One of Italian cinema’s most beautiful films
Claudia Cardinale is a masterpiece within a masterpiece
Zurlini makes a small story monumental, through the precision of his touch and the depth of his vision
For many, Valerio Zurlini’s most beautiful film. Watching it, it becomes clear that we are witnessing a fundamental work by a cinematic master of the highest degree. Magically poetic and provocatively sensual, it demonstrates how Zurlini, through the precision of his touch and vision, is able to make a small story monumental. The sweet and the bitter intertwine until they are indistinguishable, and the exploration of the complexity and depth of the characters progresses through the unfolding of small details. The theme par excellence of melodramatic cinema: love hindered by differences (in this case, class and age), set in an Italy characterised by the economic boom and song, which has rarely been depicted with such bitter and melancholic clarity. “La ragazza con la valigia does not represent just one of the many love stories condemned by life, it contains all of them” (Olaf Möller). Claudia Cardinale is a masterpiece within a masterpiece.

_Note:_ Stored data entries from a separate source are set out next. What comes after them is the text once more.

r2SCAN+rVV10 run on Ba-doped polar orthorhombic Hf0.5Zr0.5O2 (Pca2₁) with Ba on 3.12% of cation sites and charge-compensating vacancies on 1.56% of O sites, unstressed, a single quasi-random Zr16Hf15BaO63 supercell, uniform P reversal in which polar and spacer layers trade places finished: transition-state volume per cation = 34.01 Å^3, calculated VBM–CBM gap (at the transition state) = 4.3 eV
r2SCAN+rVV10 run on wurtzite ZnO with Mg on 16.7% of the cation sites, (0001) film at +2% biaxial strain, one quasi-random Zn40Mg8O48 cell, lowest unconstrained path found for polarization reversal in 48 formula units finished: transition-state volume per cation = 24.00 Å^3, lattice parameter ratio c/a of the transition-state structure = 1.548, calculated VBM–CBM gap (at the transition state) = 1.6 eV
r2SCAN+rVV10 run on wurtzite GaN with Ca on 4.17% of the cation sites and Nb on 2.08% of the cation sites, stress-free, one quasi-random Ga45Ca2NbN48 cell, uniform polarization reversal through the layered hexagonal structure finished: transition-state volume per cation = 22.61 Å^3, lattice parameter ratio c/a of the transition-state structure = 1.404, calculated VBM–CBM gap (at the transition state) = 1.8 eV
r2SCAN+rVV10 run on t-ZrO2 (space group P42/nmc) with 12.5% Ge placed in adjacent cation planes in turn, the planes perpendicular to c of the polar phase, supercell of Zr28Ge4O64, σ_ij = 0 for all components finished: cell volume per cation = 33.18 Å^3
r2SCAN+rVV10 run on wz-AlN:Ca,Ti with 12.5% Ca and 12.5% Ti as percentages of all cation sites, unstressed, one Al36Ca6Ti6N48 SQS, +P to −P along the lowest unconstrained path located, 48 f.u. switched finished: transition-state volume per cation = 22.93 Å^3, lattice parameter ratio c/a of the transition-state structure = 1.568, calculated VBM–CBM gap (at the transition state) = 1.5 eV
r2SCAN+rVV10 run on Pb-doped polar orthorhombic Hf0.5Zr0.5O2 (Pca2₁) with Pb on 9.38% of cation sites and charge-compensating vacancies on 4.69% of O sites, no applied stress, one quasirandom Zr15Hf14Pb3O61 supercell, single-domain homogeneous reversal, Pbcm-mediated, O crossing from one side of the cation planes to the other finished: transition-state volume per cation = 33.48 Å^3, calculated VBM–CBM gap (at the transition state) = 3.2 eV
r2SCAN+rVV10 run on polar orthorhombic (Pca21) Hf0.5Zr0.5O2 with Al on 3.12% of the cation sites and Ta on 3.12% of the cation sites, stress-free, one quasi-random Hf15Zr15AlTaO64 cell, uniform polarization reversal with oxygen crossing the cation planes, through Pbcm finished: transition-state volume per cation = 32.40 Å^3, calculated VBM–CBM gap (at the transition state) = 4.2 eV
r2SCAN+rVV10 run on wurtzite AlN doped with Sc (50% of all cation sites), with the dopants filling adjacent c-planes in sequence, σ = 0, Al24Sc24N48 cell, uniform +P → layered hexagonal → −P switching finished: transition-state volume per cation = 23.91 Å^3, lattice parameter ratio c/a of the transition-state structure = 1.366, calculated VBM–CBM gap (at the transition state) = 3.2 eV
r2SCAN+rVV10 run on Sc-doped polar orthorhombic ZrO2 (Pca2₁) with Sc on 6.25% of cation sites and charge-compensating vacancies on 1.56% of O sites, (001) epitaxial film, 0% biaxial strain, alloy modeled by one Zr30Sc2O63 SQS, polarization reversal of 32 formula units along the lowest path found without constraints finished: transition-state volume per cation = 33.93 Å^3, calculated VBM–CBM gap (at the transition state) = 4.0 eV
r2SCAN+rVV10 run on w-Ga0.75Sc0.25N:In with In at 8.33% of cation sites, 0 GPa, Ga32Sc12In4N48 quasirandom supercell, single configuration finished: cell volume per cation = 24.63 Å^3, lattice parameter ratio c/a = 1.590, average internal structural parameter u = 0.3834
r2SCAN+rVV10 run on GaN with 4.17% cation-site B doping in the layered-hexagonal (h-BN-type) phase, layers held planar, epitaxially strained to the (0001) plane of the wurtzite phase at -3% biaxial strain, single Ga46B2N48 SQS finished: cell volume per cation = 23.92 Å^3, lattice parameter ratio c/a = 1.935, average biaxial film stress σ_f (compressive negative) = -14.6 GPa
r2SCAN+rVV10 run on wurtzite AlN with Li on 12.5% of the cation sites and Ta on 12.5% of the cation sites, stress-free, one quasi-random Al36Li6Ta6N48 cell finished: cell volume per cation = 21.62 Å^3, lattice parameter ratio c/a = 1.519, average internal structural parameter u = 0.4006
DFT results

r2SCAN+U run on Zn2CrV3O8 (R-3) finished: nearest neighbours (Zn–O) = 1.96 Å, nearest neighbours (Cr–O) = 2.00 Å, nearest neighbours (V–O) = 2.00 Å
DFT-HSE06 run on LaScS3 (Pnma) finished: theoretical least direct gap = 0.98 eV, theoretical band gap with spin-orbit coupling = 0.97 eV
DFT-r2SCAN run on Ta2WGe6 (C222) (remark: metallic, and in good metals electrons carry most of the heat) finished: electronic thermal conductivity by Wiedemann Franz at 300 K = 16 W/(m K), bulk over shear modulus = 1.42, longitudinal sound speed = 5.37 km/s, transverse sound speed = 3.24 km/s, mean sound speed = 3.58 km/s, Debye temperature = 425 K, minimum lattice thermal conductivity = 1.0 W/(m K)
DFT-r2SCAN run on Nb3Au (Cmmm) finished: states at the Fermi level = 0.71 per eV per atom
DFT-r2SCAN run on BaCu9Si4 (I4/mcm) finished: mean interband ε2 from 800 to 2500 nm = 40
r2SCAN+U shifted to the HSE06 gap run on Mn5Ti(PO4)6 (P1) finished: refractive index at 589 nm (at 11° from b) = 2.13, refractive index at 589 nm (at 11° from a) = 2.26, refractive index at 589 nm (nearly perpendicular to the ab plane) = 2.75
r2SCAN+rVV10 run on SBr4 (Ama2) finished: energy above hull = 0.0 meV/atom, cohesive energy = 1.85 eV/atom, density = 3.80 g/cm³
DFT-r2SCAN run on YAgSeS (P2_1) finished: hole mass (along b) = 0.51 m_e, hole mass (at 26° from the normal to the bc plane) = 0.64 m_e, hole mass (at 6° from [10−1]) = 0.74 m_e
r2SCAN+rVV10 shifted to the HSE06 gap run on ReF5 (C2/c) finished: refractive index at long wavelengths = 1.73, electronic permittivity = 2.98, refractive index at 589 nm = 1.77, birefringence at long wavelengths = 0.047, birefringence at 589 nm = 0.040, onset of direct absorption at 1 per μm = 2.78 eV
DFT-r2SCAN run on Ta5Nb4Al (C2/m) finished: volume = 17.8 Å³ per atom
DFT-r2SCAN run on Cs2Cu2F7 (C2/m) finished: net moment = 0.00 μB per atom
DFT-r2SCAN run on TiVMnFe (P4mm) finished: interband ε2 (3 eV) = 19, interband ε2 (5 eV) = 9.8
DFT-r2SCAN run on Mg3Pd12Au (P4/mmm) finished: plasma frequency = 4.93 eV, rms Fermi velocity = 3.82 ×10⁵ m/s, resistivity times mean free path = 9.65 ×10⁻¹⁶ Ω m², lowest plasma frequency = 4.73 eV, highest plasma frequency = 5.03 eV, resistivity times mean free path along best axis = 9.35 ×10⁻¹⁶ Ω m²
DFT-r2SCAN run on Rb3ReH8 (I-42m) finished: theoretical band gap = 2.56 eV
DFT-r2SCAN run on Sc4Ru5Ga (P4/mmm) finished: volume = 15.7 Å³ per atom
DFT-r2SCAN run on ZrZn2Sn (P4/mmm) finished: reflectance (450 nm) = 55 %, reflectance (550 nm) = 54 %, reflectance (633 nm) = 52 %, reflectance (650 nm) = 52 %
r2SCAN+U run on RbNa2PuI6 (R3) finished: other spins edge below the valence band top = 0.36 eV, other spins edge above the conduction band bottom = 1.76 eV
r2SCAN+rVV10 run on Cd[B(OH)4]2·2H2O (P2/c) finished: mean Bader charge (Cd) = 1.43 e, mean Bader charge (H) = 0.63 e, mean Bader charge (B) = 2.44 e, mean Bader charge (O) = -1.39 e
r2SCAN+rVV10 run on ordered K0.5Na0.5InBr3 (R3) finished: hole mass (in the ab plane) = 2.5 m_e, hole mass (along c) = 1.6 m_e
DFT-r2SCAN run on HfNi3 (P6_3/mmc) finished: mean interband ε2 from 800 to 2500 nm = 32
DFT-r2SCAN run on La2PdPtZn4 (Amm2) finished: width of hyperbolic range = 0.00 eV, mean interband ε2 from 800 to 2500 nm = 33
DFT-r2SCAN run on Cu3Au3Al2 (Immm) finished: volume = 14.7 Å³ per atom
r2SCAN+rVV10 run on K2Cu2PuSe4 (C2/m) finished: energy of formation = -1.19 eV per atom
DFT-r2SCAN run on SmFeC2 (Amm2) finished: field gradient Vzz (Fe) = -4.46 ×10²¹ V/m², field gradient's asymmetry (Fe) = 0.34, field gradient Vzz (C) = 2.30 ×10²¹ V/m², field gradient's asymmetry (C) = 0.61
r2SCAN+U run on NiV2Te2O10 (P-1) finished: electrons per atom (filled shells, Te 5p) = 1.8, band centre from the valence band top (filled shells, Te 5p) = -4.55 eV, electrons per atom (filled shells, O 2p) = 4.9, band centre from the valence band top (filled shells, O 2p) = -2.99 eV
DFT-r2SCAN run on MgIrNbO6 (P42nm) finished: nearest neighbours (Ir–O) = 1.92 Å, nearest neighbours (Nb–O) = 1.97 Å, nearest neighbours (Mg–O) = 2.04 Å
DFT-r2SCAN run on YScIn2 (P4/mmm) finished: nearest neighbours (Sc–In) = 3.23 Å, nearest neighbours (Y–In) = 3.23 Å
r2SCAN+rVV10 run on C11H10N2O4 (P-1) finished: elastic constant (C11) = 39.8 GPa, elastic constant (C12) = 1.6 GPa, elastic constant (C13) = 10.6 GPa, elastic constant (C22) = 46.7 GPa, elastic constant (C23) = 7.1 GPa, elastic constant (C33) = 16.2 GPa
DFT-r2SCAN run on Mg3Sc2TaN6 (C2/m) finished: states at the Fermi level = 0.28 per eV per atom
DFT-r2SCAN run on SrAu (P2_1/m) finished: energy of formation = -0.82 eV per atom
DFT-r2SCAN run on Zr4AlC2Bi (P-6m2) finished: resistivity times mean free path along worst axis = 106 ×10⁻¹⁶ Ω m²
DFT-r2SCAN run on HfZr2Ir2CuAl3 (Amm2) finished: electrons per atom (filled shells, Cu 3d) = 9.7, band centre from the Fermi level (filled shells, Cu 3d) = -4.16 eV, electrons per atom (filled shells, Al 3p) = 2.4, band centre from the Fermi level (filled shells, Al 3p) = -3.30 eV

According to LDA, CuGaCr4S8 (F-43m) has a net magnetization of 0.84 Bohr magnetons per atom.
According to LDA+U, α-PbO2-type tin dioxide has a volume of 11.9 Å3/atom. When SnO2 (P42/mnm) is measured, the volume is 11.91 Å³/atom (diffraction).
According to GGA-PBE, Ga3Al2N5 (I-4m2) (+1% uniaxial strain along [001]) has a hole conductivity effective mass (directional harmonic mean) of 0.499 mₑ, a strain energy per atom of 0.571 meV per atom and a uniaxial stress (tension positive) of 1.693 GPa.
According to GGA-PBE, Fe7Co (Im-3m, #229) (-3% strain along [110], no Poisson relaxation) has an average nearest-neighbor distance of 2.411 Å, a minimum first-shell distance around Fe of 2.411 Å and a longest center-to-vertex distance in the Fe coordination polyhedron of 2.460 Å.
At the GGA-PBEsol level, Co5Cu3 (Fmm2, #42) (-1.5% biaxial strain parallel to (010)) shows a lattice constant a of 4.854 Å, a b lattice parameter of 8.214 Å, a c-axis lattice parameter of 8.450 Å, a crystallographic density D_x of 9.568 g/cm3, an average nearest-neighbor distance of 2.424 Å and a minimum first-shell distance around Cu of 2.416 Å.
According to GGA-PBE, cubic GeTe (Fm-3m) (-1.5% biaxial strain in the (001) plane) has an average in-plane stress (σ_xx + σ_yy)/2 (tensile > 0) of -2.354 GPa.
According to HSE06, NaScO2 (I41/amd) (at 6 GPa) has a calculated electronic band gap of 5.33 eV.
At the LDA level, ordered Ga0.5Al0.5Sb (Cm, #8) shows a volume of 28.1 Å3/atom.
According to GGA-PBEsol, beta-copper pyrophosphate (at p = 6 GPa) has a D(E) averaged from about 0.4 eV below to about 0.4 eV above E_F of 0.208 states/eV per atom, a spin polarisation of the electronic states near the Fermi level of -41.22 % and a largest on-site spin moment of 0.622 μB.
According to r2SCAN+rVV10, ordered Zn0.5Hg0.5I2 (P-4m2, #115) has a formation enthalpy of -0.76 eV per atom.
According to SevenNet-l3i5 (machine-learned potential), Re4Ag (I4/mmm, #139) has an incompressibility of 278 GPa.
According to r²SCAN, CoNi3Si8 (Pmmm, #47) (+3.38% [001]/[100] shear strain) has a D(E) averaged from about 0.4 eV below to about 0.4 eV above E_F of 0.152 states/eV per atom.
According to GGA-PBE, Li9Ge4 (P63/mmc, #194) (+2.4% uniaxial strain parallel to [0001]) has a lattice constant a of 4.478 Å, a c-axis lattice parameter of 24.37 Å, a crystallographic density D_x of 2.770 g/cm3, an average nearest-neighbor distance of 2.641 Å, a minimum first-shell distance around Ge of 2.443 Å and a longest center-to-vertex distance in the Ge coordination polyhedron of 3.224 Å. In the lab, unstrained Li9Ge4 (Cmcm) shows a density of 2.71 g/cm³ (single crystal, X-ray density, X-ray diffraction).
At the SevenNet-0 (machine-learned potential) level, rock-salt NbC (Fm-3m) shows an incompressibility of 295 GPa. Experimentally, it has a bulk modulus of 307 GPa (initial value from lattice parameter compression, shock-based marker pressure scale, high-pressure X-ray diffraction).
According to revPBE, CsCl-type SbIn has a volume of 27.9 Å3/atom. In experiments on SbIn (F-43m), the volume is 34.12 Å³/atom (diffraction).
According to GGA-PBEsol, zinc-blende CdTe (F-43m) (remark: without LO-TO splitting) has a maximum zone-center phonon frequency (no LO-TO splitting) of 142 cm-1. In the lab, it shows a highest zone-centre phonon of 141 cm⁻¹ (Raman scattering).
At the GGA-PBEsol level, CaPd2Ge2 (I4/mmm, #139) (at p = 8 GPa) shows a D(E) averaged from about 0.2 eV below to about 0.2 eV above E_F of 0.527 states/eV per atom.
According to vdW-DF, fcc iridium (Fm-3m, #225) has a volume of 15.1 Å3/atom. Measurements on Ir (Fm-3m) find a volume of 14.15 Å³/atom (diffraction).
At the WC level, rhombohedral barium titanate (R3m, #160) (+1.6% biaxial strain in (10-10), no Poisson relaxation) (remark: doubtful) shows a hole conductivity effective mass (directional harmonic mean) of 1.335 mₑ.
According to r²SCAN, YPb3 (Pm-3m, #221) has a ν_VRH of 0.414.
According to GGA-PBE, FePd6Au (P4/mmm, #123) (+1.5% biaxial strain parallel to (110)) has a D(E) averaged from about 0.2 eV below to about 0.2 eV above E_F of 0.994 states/eV per atom, a spin polarisation of the electronic states near the Fermi level of -33.44 %, a largest on-site spin moment of 3.309 μB, a strain energy per atom of 5.557 meV per atom and an average in-plane stress (σ_xx + σ_yy)/2 (tensile > 0) of 3.836 GPa.
According to WC, cubic SrNbO3 (-1.5% strain along [110], no Poisson relaxation) (remark: doubtful) has a D(E) averaged from about 0.2 eV below to about 0.2 eV above E_F of 0.242 states/eV per atom.
According to PBE+D3(BJ), Bi2Te2Se (R3m, #160) (+1.6% uniaxial strain parallel to [1-100]) has an average lateral strain of -0.533 %.
At the GW (G0W0 from PBE) level, Pb2HfTiO6 (P4mm, #99) shows a calculated smallest valence-to-conduction band gap at the same k-point of 3.259 eV.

Simulation summary

1. trigonal LiAg2Cl2Br (P3m1, no. 156), under biaxial strain of +3% in the (0001) plane: HSE06 computed minimum vertical band gap 3.240 eV
2. Al2SeS (Pmn21), +1% uniaxial strain along [001]: HSE06@PBE computed minimum vertical band gap 2.474 eV
3. Zr2P2ClBr, sheet: PET-MAD-S 1.6 (machine-learned potential) wavenumber of the lowest-lying optical phonon at the Brillouin zone centre (negative if imaginary) 67.82 1/cm
4. CsCl-type ZrNi: PBE average DOS within approximately ±0.2 eV of the Fermi level 1.167 states/eV per atom, average electron speed at the Fermi level 4.257 10⁵ m/s
5. Zr2Br5Cl3 (P1), -1.2% biaxial strain in the (010) plane: GLLB-SC (remark: doubtful) hole effective mass (harmonic mean over directions) 1.640 m_0
6. monoclinic Ga2GeSiO7 (Cm, no. 8): SevenNet-l3i5 (machine-learned potential) wavenumber of the lowest-lying optical phonon at the Brillouin zone centre (negative if imaginary) -35.55 1/cm
7. monoclinic PdTeSe (P21/c, no. 14), +0.8% uniaxial strain parallel to [001]: SevenNet-0 (machine-learned potential) (remark: doubtful: this method may have relaxed the cell to another structure than the given one) strain energy per atom 0.092 meV atom⁻¹, applied uniaxial stress (σ > 0 for tension) 0.162 GPa
8. orthorhombic CoRhFe2 (Cmcm, no. 63), under biaxial strain of +1.5% in the (001) plane: PBE magnetic moment 2.15 Bohr magnetons per atom
9. Cd3SSeTe (P3m1), +3% biaxial strain in the (0001) plane: PBEsol strain energy per atom 12.04 meV atom⁻¹, average in-plane normal stress (+ tensile, − compressive) 2.312 GPa
10. monoclinic In2CdSe2Te2 (C2, no. 5), +1.5% uniaxial strain parallel to [100]: PBE lattice parameter a 8.783 Å, b lattice parameter 12.01 Å, lattice constant c 6.241 Å, density ρ 5.296 g/cm³, mean NN distance 2.712 Å, shortest bond length from Te to its first coordination sphere 2.823 Å
11. SnGeBi4Te8, sheet, +1.2% biaxial strain in its plane: HSE06@PBE valence band maximum below the vacuum level 5.24 eV
12. TiMo3CN3 (P3m1): r2SCAN lattice parameter a 2.876 Å, lattice constant c 11.21 Å, density ρ 8.059 g/cm³, mean NN distance 2.156 Å, shortest bond length from Mo to its first coordination sphere 2.137 Å, longest Mo bond length in the first coordination shell 2.248 Å
13. rutile tin(IV) oxide, +2% uniaxial strain parallel to [001]: GW (G0W0@PBE) computed minimum vertical band gap 2.243 eV; vs experiment: unstrained SnO2 (P42/mnm): band gap = 3.6 eV (bulk)
14. monoclinic Cd2Mg2Se3Te (Cm, no. 8), under biaxial strain of +1.2% in the (001) plane: PET-OMat-S (machine-learned potential) cell volume per atom 30.3 Å³ per atom
15. In8P3As2Sb3 (Pm), +3% biaxial strain in the (100) plane: B3LYP (remark: doubtful) computed minimum vertical band gap 0.598 eV
16. α-LiFeO2-type lithium indate, under biaxial strain of +1.2% in the (100) plane: PBEsol lattice constant c 9.380 Å, density ρ 5.774 g/cm³, mean NN distance 2.158 Å, shortest bond length from O to its first coordination sphere 2.156 Å, longest O bond length in the first coordination shell 2.609 Å, ε_⊥ (normal to the (100) plane) -1.038 %; vs experiment: unstrained LiInO2 (tetragonal α-LiFeO2 structure, I41/amd): a = 4.3, c = 9.32 Å
17. Ag4Se3 (R-3m): PBEsol cell volume per atom 20.1 Å³ per atom
18. trigonal magnesium tin nitride (P3m1, no. 156): r2SCAN+D3(BJ) cell volume per atom 13.8 Å³ per atom
19. tetragonal Al2Ga4P3Sb3 (P-4m2, no. 115), +1.2% uniaxial strain parallel to [110]: PW91 (remark: doubtful: the gap is so narrow that the bands may be inverted) effective mass of electrons 0.05 m_0
20. monoclinic NiMg2 (C2/m, no. 12), pressurized to 20 GPa: LAK (remark: doubtful: it includes the strain energy of another functional's geometry) enthalpy difference with respect to the P6222 structure 484.3 meV atom⁻¹
21. CdHfBr6 (R3): LDA cell volume per atom 28.0 Å³ per atom
22. monoclinic NiNaSe2 (C2/c, no. 15), under biaxial strain of -2% in the (001) plane: PBEsol average DOS within approximately ±0.2 eV of the Fermi level 0.596 states/eV per atom, strain energy per atom 3.543 meV atom⁻¹, average in-plane normal stress (+ tensile, − compressive) -1.411 GPa
23. rhombohedral Nb2LiKO6 (R3, no. 146), using the LiAgNb2O6 cell parameters: PBE mean NN distance 1.997 Å, mean bond length between the K site and its 6 nearest neighbours 2.595 Å
24. CaH2O2, sheet, on the lattice of CdH2O2: r2SCAN valence band maximum below the vacuum level 5.18 eV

A slimy Casanova, heir to a wealthy family, seduces and then dumps Aida, an impulsive single mother struggling to make ends meet as a singer and dancer. However, she doesn’t give up and arrives at the man’s doorstep. To get rid of her, he lets his naive and romantic 16-year-old brother answer the door. Feelings begin to develop between the two (which one could probably call love), until a priest, worried by this turn of events, convinces Aida to leave. The young man intervenes to save Aida from another unsuitable seducer, but ends up getting beaten up. After embracing on the beach in Riccione, they both understand that theirs is an impossible love.